Work, social life, exercise, alone time. Choose three.

Cubical Thoughts

So I’ve been thinking a lot about the myth that is a work-life balance, and I have narrowed my life’s necessities down to four categories – work, social life, exercise, and alone time. Of course, all four categories are not maintainable together, but my theory is that at any given time you can commit to three. The problem I am currently having, however, is which three I want to focus on this summer.

The no brainer here is removing exercise, but like an idiot I decided to join multiple sports teams this year so I need to get myself in shape. I may actually keel over and die during one of these games if I don’t start regularly working out. Plus, I’m not going to lie to you, for the better part of 2018 I’ve chosen to let go of exercise in order to focus on other aspects of my life (a nicer way of saying I let myself go these past few months) and I am definitely not looking my best. I could use the exercise.

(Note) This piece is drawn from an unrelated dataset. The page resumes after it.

{"formula": "amorphous SiO2 with 4.1×10¹⁴ OH/cm²", "case": "reaction O-H* + Si2Cl6 → O-SiCl3* + SiHCl3, supercell area 1.45 nm², p_gas = 10 Pa", "xc": "transition-state theory on ωB97M-V//r²SCAN+rVV10", "remark": "r2SCAN+rVV10 missed its lab check on sticking probabilities; a lower path may exist; one patch of a glass that a learned potential made; the slab has a lower form; with estimated vibrations", "log10 of the net rate per site in s⁻¹, ignoring competing reactions (150 °C)": -13.6, "log10 of the net rate per site in s⁻¹, ignoring competing reactions (250 °C)": -11.3, "log10 of the net rate per site in s⁻¹, ignoring competing reactions (350 °C)": -9.8, "log10 of the net rate per site in s⁻¹, ignoring competing reactions (450 °C)": -8.6}
{"formula": "a-Si3N4 with 4.3 NH2/nm² and 4.3 NH/nm²", "case": "reaction N-H* + Ru(EtCp)(dmpd) → N-Ru(dmpd)* + EtCpH (Ru(EtCp)(dmpd) = (2,4-dimethylpentadienyl)(ethylcyclopentadienyl)ruthenium) at a full inhibitor layer of butanal (bound by butanal → C4H8O*; 0.9 per nm²), supercell area 1.16 nm², p_gas = 10 Pa", "xc": "transition-state theory on HSE06-D3(BJ)//r²SCAN+rVV10", "remark": "not checked against measurements; crowded by its periodic images; its edge-sharing tetrahedra may be unusually reactive; one patch of a glass that a learned potential made; the product can fall back, so it assumes a further step that takes 1 s; the slab has a lower form; with estimated vibrations", "log10 of the net rate per site in s⁻¹, ignoring competing reactions (150 °C)": -21.6, "log10 of the net rate per site in s⁻¹, ignoring competing reactions (250 °C)": -17.9, "log10 of the net rate per site in s⁻¹, ignoring competing reactions (350 °C)": -15.0}
{"formula": "clean Ru(0001)", "case": "reaction Ru(PhEt)(Et-chd) → Ru(PhEt)* + Et-chd* (Ru(PhEt)(Et-chd) = (1-ethyl-1,4-cyclohexadiene)(ethylbenzene)ruthenium) at a full inhibitor layer of pyridine (bound by pyridine → pyridine*; 2.5 per nm²), supercell area 1.57 nm², p_gas = 10 Pa", "xc": "transition-state theory on optB88-vdW//r²SCAN+rVV10", "remark": "not checked against measurements; from a constrained structure, not a true saddle; its electronic state is in doubt; the final products' energy is unknown; the inhibitors move aside, over an unknown barrier; with estimated vibrations", "log10 of the net rate per site in s⁻¹, ignoring competing reactions (150 °C)": -41.6, "log10 of the net rate per site in s⁻¹, ignoring competing reactions (250 °C)": -33.7, "log10 of the net rate per site in s⁻¹, ignoring competing reactions (350 °C)": -28.3}
{"formula": "amorphous HfO2 with 6.7×10¹⁴ OH/cm²", "case": "reaction SiMe3(NHSiMe3) → SiMe3* + NHSiMe3* (SiMe3(NHSiMe3) = hexamethyldisilazane), supercell area 1.19 nm², p_gas = 10 Pa", "xc": "transition-state theory on ωB97M-V//r²SCAN+rVV10", "remark": "r2SCAN+rVV10 missed its lab check on sticking probabilities; a product has no bond to the surface, and might desorb; one patch of a glass that a learned potential made; the product can fall back, so it assumes a further step that takes 1 s; with estimated vibrations", "log10 of the net rate per site in s⁻¹, ignoring competing reactions (150 °C)": -6.9, "log10 of the net rate per site in s⁻¹, ignoring competing reactions (250 °C)": -8.7, "log10 of the net rate per site in s⁻¹, ignoring competing reactions (350 °C)": -10.0, "log10 of the net rate per site in s⁻¹, ignoring competing reactions (450 °C)": -10.9}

I was thinking I could cut into my alone time a little bit, then stay up later than usual to make up for it (I maintain a strict 10pm bedtime on work nights to prepare for my hour and a half commute in the morning). But then I’d be miserable at work and see less benefits from the exercise I mentioned earlier. Also – falling asleep at the wheel is probably not the best look and trust me I’ve come close.

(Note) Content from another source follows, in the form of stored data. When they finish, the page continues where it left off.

Computed values

Zn$_{2}$BeS$_{3}$ (space group P3m1)
functional: PET-MAD-S 1.6 (machine-learned potential)
G$_{H}$: 41.40 GPa
isotropic Young's modulus in the Voigt–Reuss–Hill (VRH) scheme: 106.0 GPa
c$_{11}$: 139.4 GPa
c$_{12}$: 51.95 GPa
c$_{13}$: 43.41 GPa
c$_{33}$: 167.0 GPa

Ga$_{2}$AlInO$_{6}$ (space group R3)
functional: MACE-MPA-0+D3(BJ) (machine-learned potential)
G$_{H}$: 87.39 GPa
isotropic Young's modulus in the Voigt–Reuss–Hill (VRH) scheme: 228.4 GPa
c$_{11}$: 347.8 GPa
c$_{12}$: 159.9 GPa
c$_{13}$: 118.2 GPa
c$_{33}$: 297.3 GPa

Zr$_{3}$C$_{2}$ (space group R3m)
functional: PET-OMat-S (machine-learned potential)
G$_{H}$: 75.22 GPa
isotropic Young's modulus in the Voigt–Reuss–Hill (VRH) scheme: 192.0 GPa
c$_{11}$: 307.0 GPa
c$_{12}$: 82.60 GPa
c$_{13}$: 58.47 GPa
c$_{33}$: 279.8 GPa

NiRuGe$_{2}$ (space group P2$_{1}$)
functional: DFT (PBE)
G$_{H}$: 64.17 GPa
isotropic Young's modulus in the Voigt–Reuss–Hill (VRH) scheme: 168.2 GPa
Voigt-Reuss-Hill Poisson ratio ν$_{VRH}$: 0.311
longitudinal sound velocity v$_{l}$ (polycrystalline): 5.085 km/s
polycrystalline transverse sound velocity: 2.664 km/s
Debye temperature derived from elastic moduli: 368.0 K

SnGe2Si5 (space group Pm)
functional: MACE-MPA-0 (machine-learned potential)
G$_{H}$: 37.34 GPa
isotropic Young's modulus in the Voigt–Reuss–Hill (VRH) scheme: 96.12 GPa
mixing energy relative to Sn$_{3}$Si$_{5}$ and Ge$_{3}$Si$_{5}$ in the Pm structure: 11.08 meV atom⁻¹

NiPdCo (space group P3m1)
functional: EAM (force field)
G$_{H}$: 55.82 GPa
isotropic Young's modulus in the Voigt–Reuss–Hill (VRH) scheme: 150.0 GPa
c$_{11}$: 254.6 GPa
c$_{12}$: 122.7 GPa
c$_{13}$: 104.7 GPa
c$_{33}$: 268.9 GPa

Pd$_{3}$Ni$_{2}$MnGe$_{3}$ (space group Amm2)
functional: SevenNet-0 (machine-learned potential)
G$_{H}$: 20.58 GPa
isotropic Young's modulus in the Voigt–Reuss–Hill (VRH) scheme: 58.27 GPa
largest normal-mode wavenumber at the simulation cell's Brillouin-zone center: 230.1 cm⁻¹
Voigt-Reuss-Hill Poisson ratio ν$_{VRH}$: 0.416
longitudinal sound velocity v$_{l}$ (polycrystalline): 3.949 km/s
polycrystalline transverse sound velocity: 1.500 km/s

MoSiC$_{2}$ (space group P6$_{3}$mc)
functional: PET-OMAD-S (machine-learned potential)
G$_{H}$: 77.69 GPa
isotropic Young's modulus in the Voigt–Reuss–Hill (VRH) scheme: 207.6 GPa
c$_{11}$: 304.0 GPa
c$_{12}$: 127.9 GPa
c$_{13}$: 168.2 GPa
c$_{33}$: 391.3 GPa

Reducing my social life beyond what it has already has been is not an option. Going from one of the biggest party schools in the nation to a corporate 9-5 has dramatically changed my way of life. I try to make plans after work at least once throughout the week, and I make sure I keep myself busy on the weekend, but if it weren’t for drinks with my friends every once in a while, I don’t think I would have made it this far into my career.

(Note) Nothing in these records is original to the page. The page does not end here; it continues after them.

Simulation summary

Ti2PdZn (F-43m), In substituting for Zn, 1 in 8
functional: DFT-HSE06
substitution energy: -0.47 eV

formula	symmetry	system	method	calculated band gap [eV]
Nb3VCN3	Pmm2, No. 25	-1% uniaxial strain along [010]	PBE	0.00
BaNCOCl	P2_1/m, No. 11	-	HSE06@PBE	6.75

This leads me to work. I can’t live my life without a steady income, I just can’t. As much as I like to believe I could live off the fortune my entrepreneurial spirit will inevitably bring, I also have 0 confidence in myself and my ability to create a company that is both successful and allows me the freedom to do little to no work.

I feel like a good blogger would have made a decision toward the end of this, but I’m just starting out so I’m giving myself a pass. For now, I may need to try and wake up earlier for exercise, and just stretch out my days a little longer. I give myself 4 weeks max before this plan implodes.